Your cool side should be in the seventies, I idea of temp and humidity choices, is to allow a range, not hot all over. Room temps with a small(1/4 of the cage) hot area, that it can regulate its temps. Not sit and bake.

Of course you can argue this and that. And you could be right not all of them do that, such is behavior, behavior does not have to have the same reaction. The reality is, yours is doing that and that is what is important now. Off to a good vet.

In fact, a vet check should be part of buying any animal your not proficient with. Best of luck

monitorguy69 Jun 23, 2013 09:57 AM

Great I will lower the cool end temps and see how that works, thank you very much.

FR Jun 23, 2013 05:51 PM

I think its a good idea to see a vet, most of the imports are compromised. Best wishes

murrindindi Jun 23, 2013 11:11 AM

[QUOTE]:
basking spot 125 - 133
ambient temps 88 - 93 (hot side)/82 - 78 (cool side)
humidity 50% hot side/75% cool side
6 inches of packed down dirt
a hide
water bowl
and i have a black garbage bag at one end of the tank so people walking by do not disturb or stress him out.

i had to take him out of his cage friday to fix his hot spot so i put him in bath tub until i was done with his enclosure then put him back in and left him alone for the rest of the day. (offered him superworms with calcium d3)
saturday didnt touch him all day and now its sunday and he still hasnt eaten, with crickets having been running around his enclosure for 2 days now, as well as being offered superworms.
i understand he needs to acclimate, but im just getting a little worried because he just lies there with his eyes closed for almost 24 hours a day, and barely walks around. he is about 14 inches long, so still very small.
just hoping to get some replies from experienced monitor keepers, thanks! [QUOTE].
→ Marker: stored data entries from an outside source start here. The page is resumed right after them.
Calculated properties

Task: estimate the PBEsol result for ZnSnPAs in R3m.
Answer: min. optical phonon freq. at Γ (imag. as negative) 52.63 cm-1, direction-averaged lattice contribution to the thermal conductivity at 300 K 19.83 W/(m K), lattice thermal conductivity κ⊥ (normal to c) at 300 K 24.59 W/(m K), κph ∥ c at 300 K 10.31 W/(m K) and average lattice thermal conductivity of the isotopically pure crystal at 300 K 20.93 W/(m K)
In experiments on ZnSnPAs (alloy, I-42d), the thermal conductivity is 2.3 W/(m K) (300 K, flash thermal diffusivity).

Q: What does rev-vdW-DF2 give for CsBaIrH6 in F-43m, #216?
A: The min. optical phonon freq. at Γ (imag. as negative) is 74.81 cm-1.

Q: What does r2SCAN give for In4GaAs4Sb in I-4m2, #119 (+1.5% (001) biaxial strain)?
A: The min. optical phonon freq. at Γ (imag. as negative) is 38.47 cm-1.

Q: What does HISS give for Mg2ZnPb3Se3Te3 in P31m?
A: The min. optical phonon freq. at Γ (imag. as negative) is 40.13 cm-1.

Q: What does r2SCAN give for MnNi7 in Fm-3m, #225 ((001) biaxial strain, ε∥ = -2.25%, ε⊥ = 0)?
A: The min. optical phonon freq. at Γ (imag. as negative) is 146.8 cm-1.

Q: What does HSE12 give for Mn2PtGe in P4/mmm, #123?
A: The min. optical phonon freq. at Γ (imag. as negative) is 90.22 cm-1.

Task: estimate the PBEsol result for ScHfN2 in R-3m.
Answer: min. optical phonon freq. at Γ (imag. as negative) 186.6 cm-1, basal-plane ρe-ph at 300 K 9.790 μΩ-cm, phonon-induced electrical resistivity in the c direction at 300 K 9.852 μΩ-cm, dimensionless electron–phonon coupling λel-ph 0.405 and electron mean free path λ (300 K) 10.73 nm

Q: What does SevenNet-0 (machine-learned potential) give for TaGe2 in P6222, #180?
A: The min. optical phonon freq. at Γ (imag. as negative) is 66.01 cm-1.

Q: What does PET-MAD-S 1.6 (machine-learned potential) give for NbSn2 in I4/mcm, #140?
A: The min. optical phonon freq. at Γ (imag. as negative) is 72.08 cm-1.

Q: What does r2SCAN give for Ga2AlAs3 in P3m1, #156 (+2.4% (0001) biaxial strain)?
A: The min. optical phonon freq. at Γ (imag. as negative) is 40.79 cm-1.

Q: What does PET-OMAD-S (machine-learned potential) give for CsK2InCl4 in P2/m, #10 (at the lattice parameters of RbK2InCl4)?
A: The min. optical phonon freq. at Γ (imag. as negative) is 28.75 cm-1.

Q: What does r2SCAN give for BaPd2Pt2Ag in Imm2, #44?
A: The min. optical phonon freq. at Γ (imag. as negative) is 37.29 cm-1.

Q: What does PBEsol give for CaPtH4 in Immm?
A: The min. optical phonon freq. at Γ (imag. as negative) is 99.90 cm-1.

Task: estimate the rVV10 result for Pt2S3Te in P3m1 (+1.5% biaxial strain in the (0001) plane).
Answer: min. optical phonon freq. at Γ (imag. as negative) 36.48 cm-1

Q: What does MACE-MPA-0 (machine-learned potential) give for EuVNiAs2 in I-4m2 (remark: doubtful: it relaxed to a cell whose proportions differ from the given one's by over 8%)?
A: The min. optical phonon freq. at Γ (imag. as negative) is 68.99 cm-1.

Q: What does PBEsol give for W2Co3Al in Cmmm?
A: The min. optical phonon freq. at Γ (imag. as negative) is 69.67 cm-1.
Simulation summary

Compound	Symmetry	Case	Method	Specific surface energy [J/m2]	experimental value
AuGa2	Fm-3m	(110) surface, 11.0 Å film	PET-OMat-S (machine-learned potential)	0.65	-
CdMgSSe	R3m	(112̄0) surface plane, film 8.3 angstroms in thickness	MACE-MPA-0 (machine-learned potential)	0.38	-
B20 cobalt monogermanide	-	(001) surface plane, film 4.6 angstroms in thickness	PET-OMat-S (machine-learned potential)	1.24	-
W	Im-3m	(110) surface, 6.7 Å film	PET-OMat-S (machine-learned potential)	3.18	W (Im-3m): mean surface energy 2.9 J/m² (crystal-vapour)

Calculated properties

PET-OMat-S (machine-learned potential) gives GaB₅P₆ (P31m, #157) an energy of formation of -0.31 eV/atom. PET-OMAD-S (machine-learned potential) gives cubic BaSnO₃ a volume of 14.0 Å³/atom. In the lab, it shows a volume of 13.87 Å³/atom (diffraction). r²SCAN+rVV10 gives Ge9Si (I-4m2) (+1.5% shear strain between [100] and [001]) a calculated smallest direct gap of 0.526 eV. LDA predicts that Ni₂GeSi (P2₁/c, #14) (remark: doubtful: it includes the strain energy of another functional's geometry) has an energy of formation of -0.46 eV/atom. PBEsol predicts that In₄Ga₂As₃Sb₃ (Amm2, #38) (at 3 GPa) has a volume of 22.7 Å³/atom. r2SCAN predicts that In₂Al₂PAs₃ (R3m, #160) (-0.8% biaxial strain in the (11-20) plane) has a lattice constant a of 3.806 Å, a lattice constant c of 37.74 Å, a density of 5.627 g/cm³, a mean distance to the nearest neighbour of 2.660 Å, a shortest distance from P to its first shell of neighbours of 2.527 Å and a longest distance from P to its first shell of neighbours of 2.789 Å. PBEsol predicts that CrTiCN (R3m, #160) (+2% biaxial strain in the (0001) plane) (remark: not the ground state) has a calculated band gap of 0.00 eV. PET-OMat-S (machine-learned potential) gives AlB2-type YB₂ (P6/mmm, #191) (+1.6% biaxial strain in the (0001) plane) an energy relative to the unstrained cell of 6.172 meV/atom and a mean in-plane stress, positive in tension of 4.931 GPa.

First-principles data

Compound; Space group; Theory; Formation energy [eV per atom]
NbOsSb; F-43m; HSE06; -0.5
MoNi3; Pm-3n; HSE06; 0.1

crystal  symmetry  case  method  remark  result  lab value
Cu$_3$Ag$_2$Co$_3$  P3m1, No. 156  -  HSE06  -  density of electronic states g(E) within roughly 0.2 eV on either side of the Fermi level 0.299 states/eV per atom; spin polarisation of the electronic states near the Fermi level -22.11 %; largest local magnetic moment (spin contribution) 2.263 Bohr magnetons  -
HP3-silicon disulfide  -  -  PET-OMAD-S (machine-learned potential)  -  G$_{VRH}$ 14.93 GPa; aggregate Young's modulus Y (VRH) 37.04 GPa; C$_{11}$ 49.49 GPa; C$_{12}$ -5.23 GPa; C$_{13}$ 26.58 GPa; C$_{33}$ 46.04 GPa  -
L12 titanium trialuminide  -  +1% uniaxial strain parallel to [110]  MEAM (force field)  without LO-TO splitting  maximum zone-center phonon frequency (no LO-TO splitting) 374 cm-1  -
ZnHg$_2$Cd$_2$S$_5$  I$\bar{4}$m2, No. 119  -1.5% isotropic strain within the (001) plane  vdW-DF-cx  -  strain energy 1.361 meV per atom; average of the two in-plane principal stresses (tension taken as positive) -0.622 GPa  -
AgBS$_2$  C2/c, No. 15  -3% isotropic strain within the (001) plane  LDA  -  strain energy 11.58 meV per atom; average of the two in-plane principal stresses (tension taken as positive) -3.428 GPa  -
GaMg$_3$La$_4$  R$\bar{3}$m, No. 166  -1.5% uniaxial strain parallel to [1$\bar{1}$00]  HSEsol  -  average volume per atom 29 Å3/atom  -
Ir$_3$W  Pm$\bar{3}$m, No. 221  -  HSE12  -  average volume per atom 14 Å3/atom  Ir3W (P63/mmc): volume 14.35 Å³/atom (diffraction)
Mg5PdAl  P4/mmm  -  SG4  -  average volume per atom 20 Å3/atom  -
Ga$_3$InAs$_3$N  Pm, No. 6  +1.2% uniaxial strain parallel to [001]  r2SCAN  -  first-shell N bond distance (max.) 1.975 Å; average transverse strain -0.280 %  -
SnAlMn  Pnma, No. 62  +1.6% isotropic strain within the (001) plane  HSE06  -  average volume per atom 15 Å3/atom  -
SnSi3  P-3m1  at 1.5 GPa  PBEsol  without LO-TO splitting  maximum zone-center phonon frequency (no LO-TO splitting) 475 cm-1  -
AgGaTe2  P-4m2  -  HSE06  -  theoretical band gap 0.5 eV  AgGaTe2 (chalcopyrite, I-42d): band gap 1.32 eV (direct)
rutile magnesium fluoride  P4$_2$/mnm, No. 136  -  HSE06  -  theoretical band gap 9.4 eV  band gap 12.2 eV
Zn$_8$PdNi$_3$  Pm$\bar{3}$m, No. 221  -  WC  doubtful  density of electronic states g(E) within roughly 0.4 eV on either side of the Fermi level 0.395 states/eV per atom  -
BaSr2Zn  I4/mmm  -  PET-OMat-S (machine-learned potential)  -  ΔE$_f$ -0.1 eV per atom  -
LiFeTi2O6  R3  -  rigid-ion Morse (force field)  not the ground state; without LO-TO splitting  maximum zone-center phonon frequency (no LO-TO splitting) 832 cm-1  -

## Ba$_{2}$N (R-3m)
r2SCAN+rVV10 results
Ba-site V$_{zz}$: -7.98 ×10²¹ V/m²
EFG asymmetry parameter η at the Ba site: 0.00
unsigned quadrupole coupling constant (QCC) of Ba: 45.6 MHz
highest Ba NQR frequency: 22.8 MHz
N-site V$_{zz}$: 0.39 ×10²¹ V/m²
EFG asymmetry parameter η at the N site: 0.00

Hi, it might help if you can put a few photos up of the whole enclosure.
You must stop all forced handling, the monitor must be allowed to fully acclimate to the enclosure, that can take many weeks, until then you should just be leaving food, water, etc.
Not feeding at this stage is not surprising nor is it anything to worry about, the main thing is that the animal remains hydrated, at this time it will be extremely stressed.
The enclosure must have lots of hiding places (cover), meaning the animal should be able to travel throughout almost without being seen (you can use large plastic plants, logs, etc, particularly around the feeding and basking areas).
You only need to know two temps; the surface at the basking site @ between approx. 50 to 60c (120 to 140f), then the coolest ambient (air) @ approx. 21 to 24c (72 to 75f).
What type of thermometer/hygrometer are you using to measure the temps and humidity, analogue or digital?
Even a hatchling can take a fuzzie mouse, if it`s too big to swallow, cut along the length while still frozen, then obviously defrost before feeding.

FR Jun 23, 2013 06:29 PM

I have to disagree a tiny bit, the poster said, lays there with its eyes closed.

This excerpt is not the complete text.